The questions asked by the Lord of Job begin with whether Job was around when God set the boundaries for the wild ocean. Obviously the Lord did this and Job has no answer in rebuttal. Jesus asks a similar question of the drenched and shaking Apostles, “Why are you so terrified. Why are you lacking in faith?” Their response is as silent as the calmed sea. Their embarrassment and astonishment combine to render their fears and doubts, mute.
The parables which form the heart of this chapter are concerned with little things such as seeds that grow and produce. Mark pictures Jesus speaking in such parables so that the readers and listeners to his account would have to have faith to understand them and his message. The Apostles seem to grasp their meaning and so they head out to sea, “with-faith,” that is, “confidently.” The real question is about what happens when the storms of life come pounding in upon those who believe.
There are some options to this human dilemma.
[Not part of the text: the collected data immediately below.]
Values from experiment

Researchers measured LaC2 (I4/mmm, CaC2 type, for La-C, 297 K) and found that its bond length is 2.635 Å.
When AlSb (F-43m, zincblende, for Al-Sb) is measured, the bond length is 2.657 Å.
When Mn (γ, face-centred tetragonal, for Mn-Mn) is measured, the bond length is 2.58 Å.
Researchers measured P (black, for P-P) and found that its bond length is 2.22 Å.
Researchers measured YBa2Cu3O7 (Pmmm, orthorhombic, for Cu-O, 298 K) and found that its bond length is 1.94 Å.
Researchers measured LiH3(SeO3)2 (Pc, Se(1)-O(5), for Se-O, 298 K) and found that its bond length is 1.72 Å.
When Y0.6Pr0.4Ba2Cu3O7 (orthorhombic, Ba-O(2) bond, for Ba-O) is measured, the bond length is 2.9759 Å.
When Al2SiO4F2 (Pnma, topaz, F partly replaced by OH, for Al-F) is measured, the bond length is 1.808 Å.
When Pr2Si2O7 (P21/c, G-type, mean terminal bond, Si(1) tetrahedron, for Si-O) is measured, the bond length is 1.59 Å.
Researchers measured Li0.5La0.5TiO3 (rhombohedral perovskite, two longer bonds of square-planar Li site, for Li-O) and found that its bond length is 2.07 Å.
When Lu2Pt3Al4 (Pnma, Ce2Ir3Sb4 type, shortest Pt-Al distance, for Pt-Al) is measured, the bond length is 2.476 Å.
When CeBrH2 (R-3m, for Ce-Br) is measured, the bond length is 2.986 Å.
Researchers measured CdSO4 (α, HgSO4 type, shortest of four Cd-O distances, for Cd-O) and found that its bond length is 2.11 Å.
When Fe2SiO4 (Fd-3m, spinel, for Si-O, 293 K) is measured, the bond length is 1.653 Å.
When Mg8.42Fe0.56(SiO4)4F1.04(OH)0.93 (P21/c, clinohumite, mean over Si2 tetrahedron, for Si-O) is measured, the bond length is 1.638 Å.
When Cd0.74Zn1.76Fe(P2O7)2 (C2221, mean of four, P4 site, for P-O) is measured, the bond length is 1.5362 Å.
When Pb3O4 (P42/mbc, powder, minium, tetragonal, Pb(II) site, shortest, for Pb-O, 298 K) is measured, the bond length is 2.22 Å.
Researchers measured Gd9.33(SiO4)6O2 (P63/m, apatite, mean over nine-coordinated 4f site, for Gd-O) and found that its bond length is 2.53 Å.
When Ba1.14Mo8O16 (triclinic, Mo(1)-O(2'), regular clusters, for Mo-O) is measured, the bond length is 2.095 Å.
When BaCrO3 (P63/mmc, 4H, Cr-O(2), for Cr-O) is measured, the bond length is 1.952 Å.
Researchers measured CaF2 (for Ca-F) and found that its bond length is 2.366 Å.
When Sn (gray tin, for Sn-Sn) is measured, the bond length is 2.8 Å.
When Cu60Zr40 (amorphous, for Zr-Zr) is measured, the bond length is 3.15 Å.
When Nb3Se5Cl7 (P21/m, within Nb-Nb pairs, for Nb-Nb) is measured, the bond length is 2.94 Å.
When YVO4 (for Y-O) is measured, the bond length is 2.291 Å.
Researchers measured Pu0.967Ga0.033 (delta, fcc, 1 wt.% Ga, local distance around Ga, for Ga-Pu, 80 K) and found that its bond length is 3.14 Å.
Researchers measured C (α graphite (hexagonal), for C-C) and found that its bond length is 1.42 Å.
When NaCu(CN)2(H2O)2 (within the polymeric chain, for C-N) is measured, the bond length is 1.14 Å.
When As (α, hR2, for As-As, 298 K) is measured, the bond length is 2.517 Å.
Researchers measured Tl4PbTe3 (tetragonal, octahedral Pb site, apical distance, for Pb-Te) and found that its bond length is 3.26 Å.
Researchers measured S (rhombic, for S-S) and found that its bond length is 2.1 Å.
Researchers measured Al (for Al-Al) and found that its bond length is 2.9 Å.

One can jump over the side of course. One can sit Job-like and pout. One can curse the wind and water. One can turn to Jesus as well. None of these will make the storm go away. Turning to Jesus, in fact, forces us to stay put, right in the midst of it all. What does die down is the pouting and cursing and quittering which is so much a part of our human make up. Faith does not remove fears and doubts; it frees us to live with them more gracefully and profitably. In our “show-me-first” cultures, our human pride of intellect demands clarity, security and answers. “Why!” “Why me?” Our minds throw themselves at the doors of human and divine mysteries and demand opening, entrance, dialogue and resolution. Faith does not say, “Don’t knock,” but urges us to wait, watch and receive.
My father and I ascended a long rock-strewn incline leading up to Dun Aeengus, a prehistoric boulder fortress on Inishmore, an island off the west coast of Ireland. Upon arriving, we heard what we thought was thunder or dynamite. It was the sound of the North Atlantic waves, century after century, trying to remove this obstacle and push it towards the Galway shore. Those waves, fisting their anger at being interrupted from their seeming domination of the sea, were humbled, driven back, but only to rail again. Those proud waves were, and still are, diminished by their inability to solve their eternal problem.
The community for which Mark writes this Gospel is young and struggling with the implications of believing in Jesus. They are being battered themselves by the waves of persecution. The parables within this chapter are about how small faith begins, like little seeds which are scattered and planted. Faith grows into larger fruitful displays if they have time and the graces of sun and rain.
Where is our faith? Why are we frightened? Our faith is in God; our fears are in ourselves. We as humans are not totally anything else but humans. We would like to be totally trusting in Jesus, even when he appears to be sleeping on the job. In praying this passage, you might ponder at what point would you have awakened Jesus. Some would not have allowed him any sleep and others may have allowed him to sleep until the seas’s waters bubbling around his ears startled him into action. Our faith is never constant or predictable. What is predictable is that the crises of our lives are praying, not fleeing points. Jesus will not make the rain and wind stop when they get too much for us. Things do not always turn out according to our human ways. Arrogance, pride, demands are humbled at the foot of the cliffs of the mysterious God. Yet, this God loves us and that is what we believe in and wait for.